I believe someone else already posted an excerpt from the following document on the board, but I wanted to comment on one specific portion.
It's a 1999 Australian Senate Committee hearing on religious freedom. The original can be found at:
http://www.aph.gov.au/hansard/joint/commttee/j2444.pdf
The response I've excerpted is from Vincent Toole, a Legal Officer with the Watchtower Bible and Tract Society of Australia, addressing the roots of religious discrimination and intolerance.
Mr Toole-I guess so, and I guess it is the same thing-you will disagree but yet you
are the best of friends. That is the view we take. The fact that people do not necessarily
share our particular understanding and they think, `Oh no, that is the not the way I want to
believe it,' is fine. We are really trying to educate people and teach tolerance. That really is
getting at the very root cause of the problem. It is fanaticism that causes some of these
problems, where people have a singular view that their way is right and woe betide anybody
who disagrees with it.
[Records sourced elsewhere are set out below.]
First-principles data

ordered Si1.5Ge0.5C (Pmn2_1, #31), (1 0 0) slab, 4.7 Å film
functional: PBEsol
surface energy γ: 1.99 J m-2

NaLiTe (P-62m, #189), arsenic incorporated on the tellurium sublattice (As(Te)) (next to 6 Li and 3 Na), 1 in 9
functional: LDA
remark: doubtful
total spin moment per cell: 0.194 μB
largest on-site spin moment: 0.035 μB

Y2PtTe (R3m, #160)
functional: PBEsol
Debye temperature from elastic constants: 230.1 K

MnPdTe2 (R3m, #160), sheet, 1 layer
functional: LDA
remark: doubtful
vacuum work function: 4.98 eV

CePd2In8 (C2/m)
functional: r2SCAN
average volume per atom: 23.2 Å^3/atom

Hf2ZrS4Te2 (C2/m)
functional: HSE06+D3
calculated lowest direct bandgap: 0.786 eV

ScAlGe (P4/nmm), neutral Al-on-Ge antisite, 24-atom cell, from the pure elements
functional: HSE06
remark: doubtful: it includes the strain energy of another functional's geometry
formation energy: 0.49 eV

Al2C3Th2 (Pnnm), Ba replacing Th, 1/8 substitution
functional: AM05
density of states within about 0.4 eV of the Fermi energy: 0.326 states/eV per atom

WRh3 (I4/mmm, #139)
functional: PBEsol
density of states within about 0.2 eV of the Fermi energy: 0.720 states/eV per atom
Voigt–Reuss–Hill shear modulus: 170.8 GPa
aggregate Young's modulus Y (VRH): 434.4 GPa
stiffness matrix element C11: 482.8 GPa
stiffness matrix element C12: 236.7 GPa
stiffness matrix element C13: 233.3 GPa

ordered Sr0.5Ca0.5InAlTe2.5Se1.5 (P1, #1)
functional: LDA
calculated bandgap: 0.80 eV

InGa2Al3Sb6 (R3, #146)
functional: PET-OMAD-S+D3(BJ) (machine-learned potential)
average volume per atom: 28.7 Å^3/atom

ScCuGa2 (Cmcm, #63), (0 1 0) slab, 9.6 Å film
functional: HSE06
density of states within about 0.2 eV of the Fermi energy: 0.395 states/eV per atom

LaCo (P6_3/mmc, #194), iridium incorporated on the cobalt sublattice (Ir(Co)), 1 in 16
functional: r2SCAN
remark: doubtful: it includes the strain energy of another functional's geometry
substitution energy: -1.61 eV

T′-La2CuO4 (I4/mmm), Re substituting for Cu, 1 in 5
functional: PBEsol
density of states within about 0.4 eV of the Fermi energy: 0.180 states/eV per atom
spin polarisation near the Fermi level: 33.14 %
total spin moment per cell: 0.928 μB
largest on-site spin moment: 0.393 μB

Y3IrPd2Al3 (P-62m, #189)
functional: PET-OMAD-S (machine-learned potential)
Voigt–Reuss–Hill shear modulus: 28.13 GPa
aggregate Young's modulus Y (VRH): 77.21 GPa
stiffness matrix element C11: 131.3 GPa
stiffness matrix element C12: 73.45 GPa
stiffness matrix element C13: 94.50 GPa
stiffness matrix element C33: 122.9 GPa

WCr4Al (F-43m), neutral W-on-Cr antisite, 24-atom cell, from the pure elements
functional: r2SCAN
formation energy: 0.64 eV

Ti2FeCoSb2 (P-4m2, #115)
functional: PBEsol
density of states within about 0.4 eV of the Fermi energy: 1.011 states/eV per atom
spin polarisation near the Fermi level: -24.74 %
largest on-site spin moment: 0.791 μB

TaFe4In (F-43m, #216)
functional: PBEsol
a-axis lattice constant: 6.783 angstrom

ordered InP0.75As0.25, (11-20) film, about 10 Å thick ({110} on the underlying cubic axes)
functional: HSEsol
calculated lowest direct bandgap: 1.656 eV

TaWN (P3m1, #156)
functional: PBEsol
E_form: -0.47 eV per atom

ordered AlP0.6As0.4 (Cm, #8), (0 1 0) slab, 5.9 Å film
functional: r2SCAN
surface energy γ: 1.02 J m-2

Hf4Mn2Ir4NiPtAl4 (I-42m, #121)
functional: vdW-DF3-opt1
average volume per atom: 14.9 Å^3/atom

ordered Mg0.5Zn1.5LaAl2 (C222, #21), tin incorporated on the aluminum sublattice (Sn(Al)) (site 1 of 3), 1 in 12
functional: r²SCAN+SOC
remark: doubtful: it includes the strain energy of another functional's geometry
substitution energy: 0.09 eV

CuGe2As3 (Imm2, #44), (1 0 0) slab, 4.0 Å film
functional: PBEsol
electron affinity (EA): 4.35 eV

lanthanum yttrium sulfide (P2_1/m, #11), (1 0 0) slab, 15.6 Å film
functional: r2SCAN
surface energy γ: 0.59 J m-2

In4AlN5 (I-4m2), C substituting for N (site 3 of 3), 1 in 25
functional: r2SCAN
total spin moment per cell: 1 μB
largest on-site spin moment: 0.387 μB

ZrCoC (P-62m, #189)
functional: PBEsol
bulk modulus K: 251 GPa

In5GaSb6 (P2)
functional: AM05
calculated energy of the lowest unoccupied state relative to the highest occupied state: 0.000 eV

Fe2Co2Pd (I4/mmm)
functional: r2SCAN
remark: without LO-TO splitting
ω_max(Γ): 300 cm^-1

ScCu3Ga2 (P6_3/mmc, #194), manganese incorporated on the scandium sublattice (Mn(Sc)), 1 in 6
functional: r2SCAN
substitution energy: 1.58 eV

NaZrS2 (R-3m, #166), (11-20) slab, 7.2 Å film
functional: r2SCAN
average nearest-neighbor distance: 2.570 angstrom
distance between the top and bottom atomic planes of the slab: 5.824 angstrom
shortest interatomic distance: 2.459 angstrom

chromium(III) oxide chloride, sheet
functional: LAK
electron affinity (EA): 4.87 eV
According to HSE, monoclinic rhenium oxytetrafluoride (C2/c, monoclinic) has a calculated band gap of 3.0 eV.

At the HSE level, orthorhombic Fr<sub>8</sub>ZrTiTe<sub>8</sub> (Amm2, orthorhombic) shows a calculated band gap of 2.6 eV.

At the CAM-B3LYP level, scheelite-type zirconium silicate (biaxial ε<sub>∥</sub> = +0.75%, (110) plane) shows a calculated band gap of 9.3 eV. Experimentally, unstrained ZrSiO4 (I41/amd) has a band gap of 7.1 eV (estimate from synchrotron-excited luminescence spectra).

At the HSEsol level, triclinic C<sub>8</sub>H<sub>7</sub>BrO<sub>2</sub>Ru (P-1, triclinic) (at a pressure of 6 GPa) shows a calculated band gap of 3.5 eV.

According to HSE, cubic Y<sub>4</sub>Ir<sub>7</sub>Si<sub>6</sub> (Im-3m, cubic) has a calculated band gap of 0.0 eV.

According to HSE, tetragonal NbRu<sub>5</sub>Al<sub>4</sub> (P4/mmm, tetragonal) (at a pressure of 5 GPa) has a calculated band gap of 0.0 eV.

According to PBEsol0, rhombohedral InAl<sub>3</sub>Sb<sub>2</sub>As<sub>2</sub> (R3m, rhombohedral) has a calculated band gap of 1.1 eV.

According to LC-ωPBE, Ba2P2O7 (C2/m) has a calculated band gap of 12.0 eV.

According to LDA (VWN), Pd4CuIn (F-43m) has a calculated band gap of 0.0 eV.

According to GW (G0W0 from r²SCAN), triclinic Zn<sub>3</sub>P<sub>2</sub>O<sub>8</sub> (P-1, triclinic) (uniaxial strain ε = -0.75% along [010]) has a calculated band gap of 6.1 eV.

At the LAK level, tetragonal Sc<sub>2</sub>MoO<sub>6</sub> (I-42m, tetragonal) shows a calculated band gap of 3.7 eV.

At the r²SCAN+D3(BJ) level, orpiment (arsenic trisulfide) (biaxial ε<sub>∥</sub> = +1%, (010) plane) shows a calculated band gap of 2.2 eV. Measurements on unstrained As2S3 (monoclinic alpha (orpiment), P21/c) find a band gap of 2.7 eV (optical absorption).

According to r²SCAN+D4, triclinic C<sub>16</sub>H<sub>10</sub>HgN<sub>4</sub>O<sub>2</sub> (P-1, triclinic) (at a pressure of 4 GPa) has a calculated band gap of 1.6 eV.

According to GGA-PBEsol, tetragonal Y<sub>2</sub>AuZn<sub>3</sub> (P4mm, tetragonal) has a calculated band gap of 0.0 eV.

At the GGA-PBEsol level, trigonal CsHgTlCl<sub>6</sub> (P312, trigonal) (ε = +3% along [11-20], all other strain components zero) shows a calculated band gap of 2.0 eV.

According to HSE, Ca2SnO4 (Pbam) has a calculated band gap of 4.5 eV. When Ca2SnO4 (Pbam) is measured, the band gap is 5.05 eV.

According to HSE, orthorhombic Al<sub>5</sub>NPAs<sub>3</sub> (Imm2, orthorhombic) has a calculated band gap of 1.8 eV.

At the HSE level, orthorhombic HfNb<sub>2</sub>P (Cmcm, orthorhombic) shows a calculated band gap of 0.0 eV.

According to r²SCAN, tetragonal PtCo<sub>3</sub>Al<sub>4</sub> (P4/mmm, tetragonal) (uniaxial strain ε = -0.75% along [110]) has a calculated band gap of 0.0 eV.

According to HSE, Sn2Zn2TeSSe2 (P3m1) (at 4 GPa) has a calculated band gap of 0.0 eV.

According to N12-SX, tetragonal Sr<sub>2</sub>Cu<sub>2</sub>HgO<sub>2</sub>Se<sub>2</sub> (I4/mmm, tetragonal) has a calculated band gap of 0.0 eV.

According to HSE, rhombohedral MgPb<sub>4</sub>Se<sub>5</sub> (R-3m, rhombohedral) has a calculated band gap of 0.7 eV.

At the r²SCAN level, RuCo2Ni (Cm) (+3% biaxial strain in the (010) plane) shows a calculated band gap of 0.0 eV.

At the OFR2 level, cubic CaCrF<sub>6</sub> (Fm-3m, cubic) shows a calculated band gap of 0.0 eV.

At the DSH level, tetragonal K<sub>2</sub>InH<sub>5</sub> (P4/mmm, tetragonal) shows a calculated band gap of 3.5 eV.

At the GGA-PBEsol level, trigonal Pb<sub>2</sub>Zn<sub>3</sub>SnS<sub>6</sub> (P3m1, trigonal) shows a calculated band gap of 0.0 eV.

According to GGA-PBEsol, ScHfMn4 (P4/mmm) (on the lattice of ScTiMn4) has a calculated band gap of 0.0 eV.

At the r²SCAN level, orthorhombic CdHgZn<sub>2</sub>S<sub>4</sub> (Fmm2, orthorhombic) shows a calculated band gap of 1.4 eV.

According to HSE, La6UO12 (R-3) (+1.5% biaxial strain in the (0001) plane) has a calculated band gap of 3.7 eV.

According to DD-r²SCANH, tetragonal K<sub>2</sub>TlNbO<sub>4</sub> (I-42m, tetragonal) has a calculated band gap of 6.2 eV.

According to DFT-LDA, rhombohedral Ga<sub>7</sub>P<sub>2</sub>As<sub>4</sub>Sb (R3m, rhombohedral) (at a pressure of 4 GPa) has a calculated band gap of 0.0 eV.

According to GW (G0W0 from r²SCAN), monoclinic Zn<sub>4</sub>S<sub>2</sub>SeTe (Pm, monoclinic) (under biaxial strain of -2.4% in the (001) plane, other dimensions fixed) has a calculated band gap of 2.0 eV.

Computed values

PET-MAD-S 1.6 (machine-learned potential) predicts that InGa3Al2N6 (P3m1) (-1% biaxial strain in the (11-20) plane) has a V/N of 11.6 Å^3/atom. r2SCAN predicts that epsilon-FeHO₂ has a net spin moment of 1.25 μB per atom. PBEsol predicts that NiPdSi (#156) (under uniaxial strain of +0.5% in the [11̄00] direction) has a V/N of 12.6 Å^3/atom. PET-MAD-S 1.6+D3(BJ) (machine-learned potential) gives TiSi2O6 (C222) (-1.2% biaxial strain in the (100) plane) a V/N of 15.3 Å^3/atom. PBE gives O₂Si (#180) (+1.6% (101̄0) biaxial strain) (remark: doubtful) a harmonic mean of the directional hole effective masses of 2.946 m_0 and a total energy per atom referenced to zero strain of 4.427 meV/atom. PBEsol gives BiCl₆Cs₂Li (#225) a V/N of 28.8 Å^3/atom. PBE gives CoFeNi₂ (#216) (remark: doubtful: it includes the strain energy of another functional's geometry) a ΔHf of 0.04 eV per atom. PBE gives FeCo6Pt7 (P4/mmm) (-1.5% biaxial strain in the (001) plane, other dimensions held) an average distance from each atom to its closest neighbor of 2.646 Å, a shortest Fe–X distance (X in the first shell) of 2.659 Å and a maximum first-shell bond length around iron of 2.676 Å. revPBE predicts that AgAuMgSn (#216) has a V/N of 20.5 Å^3/atom. PET-MAD-S 1.6 (machine-learned potential) gives C₅Ti₂V₂W (#160) a G_VRH of 170.5 GPa, a Hill Young's modulus EH of 418.0 GPa, a C11 of 470.4 GPa, a C12 of 127.2 GPa, a C13 of 160.6 GPa and a C33 of 449.3 GPa. PBE predicts that L12 Ir₃Zr (remark: without LO-TO splitting) has a top zone-centre optical mode of 202 cm^-1. rev-vdW-DF2 gives a two-dimensional (2D) nanosheet of PtSSe (remark: doubtful) an ionization potential (IP) of 5.72 eV. PET-OMat-S (machine-learned potential) gives Mg2CdZn3O6 (Pmmm) (-1.6% biaxial strain in the (001) plane) a V/N of 10.5 Å^3/atom. PET-OMat-S+D3(BJ) (machine-learned potential) predicts that LuNiP (#216) (remark: without LO-TO splitting) has a top zone-centre optical mode of 264 cm^-1. TPSS predicts that C₆Si₅Sn (#156) (-2.4% biaxial (0001) strain at constant perpendicular cell length) has an effective mass of electrons of 0.51 m_0. TASK gives In2BN3 (P63mc) a calculated bandgap energy of 1.07 eV. PBE gives NiAs-type CrTe (P63/mmc) (+1.5% shear strain between [11-20] and [0001]) a net spin moment of 1.92 μB per atom. In the lab, unstrained CrTe (P63/mmc) shows a saturation moment per atom of 1.25 μB. MACE-MPA-0 (machine-learned potential) gives LaTi2TaO8 (I-4m2) an incompressibility of 173 GPa. rev-vdW-DF2 predicts that BiIW (#187) has a unit-cell parameter a of 3.394 Å, a c lattice constant of 15.32 Å, a D_calc of 11.29 g/cm^3, an average distance from each atom to its closest neighbor of 2.866 Å, a shortest W–X distance (X in the first shell) of 2.831 Å and a maximum first-shell bond length around tungsten of 2.901 Å. r²SCAN+rVV10 predicts that CSiSnTi (#160) has a net spin moment of 0.08 μB per atom. GFN1-xTB (tight binding) gives 6H-CSi (+0.8% (0001) biaxial strain) a harmonic mean of the directional hole effective masses of 0.886 m_0, a total energy per atom referenced to zero strain of 2.192 meV/atom and a mean in-plane stress σ∥ (positive = tensile) of 3.838 GPa. When unstrained CSi (6H, P63mc) is measured, the hole mass is 1 m_e. TASK gives cubic perovskite BaO₃Sn a calculated direct band gap of 2.817 eV. Measurements on it find a smallest direct gap of 3.57 eV (cubic perovskite, single crystal, 300 K, STEM-EELS). PET-OMat-S+D3(BJ) (machine-learned potential) predicts that PtSiTi (#216) has a longitudinal wave speed cL in a polycrystal of 5.454 km/s, a transverse elastic wave velocity in the polycrystal of 2.856 km/s and a Debye temperature derived from elastic moduli of 373.4 K. r2SCAN predicts that tiemannite (HgSe) (P = 0.5 GPa) has a V/N of 29.4 Å^3/atom. Experiment gives HgSe (F-43m) at ambient pressure a volume of 27.98 Å³/atom (diffraction). PBEsol predicts that C₂Ge₂Si₃Sn (#8) (under uniaxial strain of -1% in the [001] direction) has a V/N of 16.5 Å^3/atom. LDA predicts that CoPSe₃ (#148) (P = 8 GPa) has a mean density of states in a window of roughly ±0.2 eV centred on EF of 0.412 states/eV per atom. MACE-MPA-0 (machine-learned potential) predicts that Au₅Cu₃ (#139) has a G_VRH of 32.18 GPa, a Hill Young's modulus EH of 89.36 GPa, a C11 of 171.8 GPa, a C12 of 104.7 GPa, a C13 of 124.1 GPa and a C33 of 153.6 GPa. SevenNet-l3i5 (machine-learned potential) gives Fe₂Ni₂Pd₃Pt (#25) (+1.6% (001) biaxial strain) a total energy per atom referenced to zero strain of 4.534 meV/atom and a mean in-plane stress σ∥ (positive = tensile) of 3.183 GPa. r2SCAN predicts that ZrTiWSi6 (P2) (+0.75% biaxial strain in the (001) plane) has a V/N of 14.7 Å^3/atom. LDA predicts that a two-dimensional (2D) nanosheet of ReS₄W has an average distance from each atom to its closest neighbor of 2.377 Å, a vertical height h between the lowest and highest atoms of 3.291 Å, a unit-cell parameter a of 3.080 Å, a unit cell dimension b of 5.435 Å and a mean distance d_avg of the 6 nearest atoms from the W site of 2.402 Å. PBEsol predicts that Hf₂O₈TiW (#47) (remark: doubtful) has a net spin moment of 0.08 μB per atom. PBEsol+D3(BJ) gives Hg₅S₆Zn (#6) (at the lattice parameters of CdHg₅S₆) a calculated bandgap energy of 0.00 eV.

It gets to the stage, when you start having that elevated to a level of
government, where you have a very dangerous situation because then you are only one step
away from totalitarianism, where you have people in high places deciding what you can and
cannot believe on a whole host of things.
Tying in with your question before about what should governments do, I would have
thought in a free society that people should be able to have whatever beliefs they want
unless they become detrimental or positively disruptive to society at large. The price we pay
for a free society is to allow people to have whatever opinions they want, unless it gets to
the stage where they are destroying the public order. Now, whether or not it is destroying the
public order should be a matter for objective analysis, not a subjective, bigoted type of
imposition of other people's wills.
Now, let's rephrase some of what Brother Toole said and see if we can find an interesting parallel.
"Jehovah's Witnesses have a singular view that their way is right and Armageddon betide anybody who disagrees with it."
Or, focusing more on the here and now:
"Jehovah's Witnesses have a singular view that their way is right and disfellowshipping and shunning betide any congregation member who disagrees with it."
Here's another good rephrasing:
"You have a very dangerous situation because then you are only one step away from totalitarianism, where you have the Governing Body deciding what you can and cannot believe on a whole host of things."
Brother Toole graciously points out that "The price we pay
for a free society is to allow people to have whatever opinions they want, unless it gets to the stage where they are destroying the public order."
Perhaps he could follow his own logic a little further:
"Now, whether or not it is destroying the public order should be a matter for objective analysis, not a subjective, bigoted type of
imposition of the Governing Body's will."
Yes, how about the idea that people should be able to leave the organization of Jehovah's Witnesses without sanction? And should feel free to talk about the reasons why they did so with their Witness family, friends or acquaintances?
Ultimately, these well-spoken arguments boil down to "Give us the freedom we deserve in a free society--so that we can impose a much more draconian way of life on the members of our OWN little society."